====== Text provided

Commentary: A New Age of American Politics

by Ned Ryun

 

After sifting through the rubble from election night, and having done some soul searching on my basic knowledge of politics, I’ve come to a few conclusions: American politics has entered a new age. All that has gone before—polls, historical trends, message, issues, candidate quality, traditional get-out-the-vote efforts, candidate debates, voter persuasion—means almost nothing and is extremely insignificant.

The thing—the only thing—that truly matters now is a “ballots out, ballots in” machine.

With that perfected, you could elect a random name in a phone book, or a dead man, or a vegetable. Or both a dead man and a vegetable, as Pennsylvania recently demonstrated.

This epiphany is at once startling and obvious, particularly since we saw a prelude to this moment in the 2020 election cycle. So how was it missed by so many of us until after the midterms? Recent success leading to overconfidence is the answer. The Virginia results, in a blue state that went for Biden by 10 points in 2020, blunted my skepticism and made me over confident. Republicans won everything in Virginia in 2021: governor, lieutenant governor, attorney general, and the House of Delegates.

============

Use the commentary on American politics to answer these questions.
1. What does the commentary say is the only thing that truly matters now?
2. By how many points does it say Virginia went for Biden in 2020?
3. Which offices and chamber does it say Republicans won in Virginia in 2021?

====== Material provided

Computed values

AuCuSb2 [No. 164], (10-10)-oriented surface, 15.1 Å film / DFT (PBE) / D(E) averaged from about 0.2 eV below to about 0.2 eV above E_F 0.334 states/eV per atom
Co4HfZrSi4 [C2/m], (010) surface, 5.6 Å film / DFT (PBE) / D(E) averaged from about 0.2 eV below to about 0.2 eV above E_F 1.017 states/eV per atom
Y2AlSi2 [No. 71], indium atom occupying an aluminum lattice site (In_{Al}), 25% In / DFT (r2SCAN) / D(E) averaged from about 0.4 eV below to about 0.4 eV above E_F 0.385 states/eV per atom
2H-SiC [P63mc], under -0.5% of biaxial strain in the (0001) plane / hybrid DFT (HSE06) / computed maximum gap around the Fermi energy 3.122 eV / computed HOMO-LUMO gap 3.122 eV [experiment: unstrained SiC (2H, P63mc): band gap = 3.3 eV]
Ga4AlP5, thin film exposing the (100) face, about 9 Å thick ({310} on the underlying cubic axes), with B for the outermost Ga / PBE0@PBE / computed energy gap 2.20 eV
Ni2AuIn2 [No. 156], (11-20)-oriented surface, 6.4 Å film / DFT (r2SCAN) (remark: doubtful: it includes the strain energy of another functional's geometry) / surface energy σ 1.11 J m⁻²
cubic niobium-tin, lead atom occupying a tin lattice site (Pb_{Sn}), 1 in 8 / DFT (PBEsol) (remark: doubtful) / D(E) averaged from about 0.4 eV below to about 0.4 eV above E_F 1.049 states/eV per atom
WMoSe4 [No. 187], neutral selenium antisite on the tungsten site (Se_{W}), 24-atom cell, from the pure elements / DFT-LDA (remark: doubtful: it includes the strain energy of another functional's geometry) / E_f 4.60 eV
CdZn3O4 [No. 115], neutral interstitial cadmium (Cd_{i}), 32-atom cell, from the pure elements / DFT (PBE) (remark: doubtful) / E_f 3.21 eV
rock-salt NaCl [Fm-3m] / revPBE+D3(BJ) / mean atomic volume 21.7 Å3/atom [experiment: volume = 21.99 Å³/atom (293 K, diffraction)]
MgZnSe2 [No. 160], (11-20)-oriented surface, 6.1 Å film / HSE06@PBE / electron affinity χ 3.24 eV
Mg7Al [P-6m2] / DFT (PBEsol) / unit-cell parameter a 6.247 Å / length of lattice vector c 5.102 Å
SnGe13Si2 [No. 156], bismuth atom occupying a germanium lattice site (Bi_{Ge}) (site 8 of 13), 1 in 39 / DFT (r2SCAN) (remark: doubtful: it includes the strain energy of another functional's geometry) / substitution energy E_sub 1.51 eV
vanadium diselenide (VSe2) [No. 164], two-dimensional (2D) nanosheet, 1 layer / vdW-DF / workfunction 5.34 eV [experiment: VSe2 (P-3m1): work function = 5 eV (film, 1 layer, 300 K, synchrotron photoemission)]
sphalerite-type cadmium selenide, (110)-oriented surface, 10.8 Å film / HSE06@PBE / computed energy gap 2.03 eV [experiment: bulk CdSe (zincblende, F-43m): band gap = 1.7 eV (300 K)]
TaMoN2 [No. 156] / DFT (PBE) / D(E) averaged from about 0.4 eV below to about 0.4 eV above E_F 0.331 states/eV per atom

============

**Answer section**
1. A "ballots out, ballots in" machine.
2. 10 points.
3. Governor, lieutenant governor, attorney general, and the House of Delegates.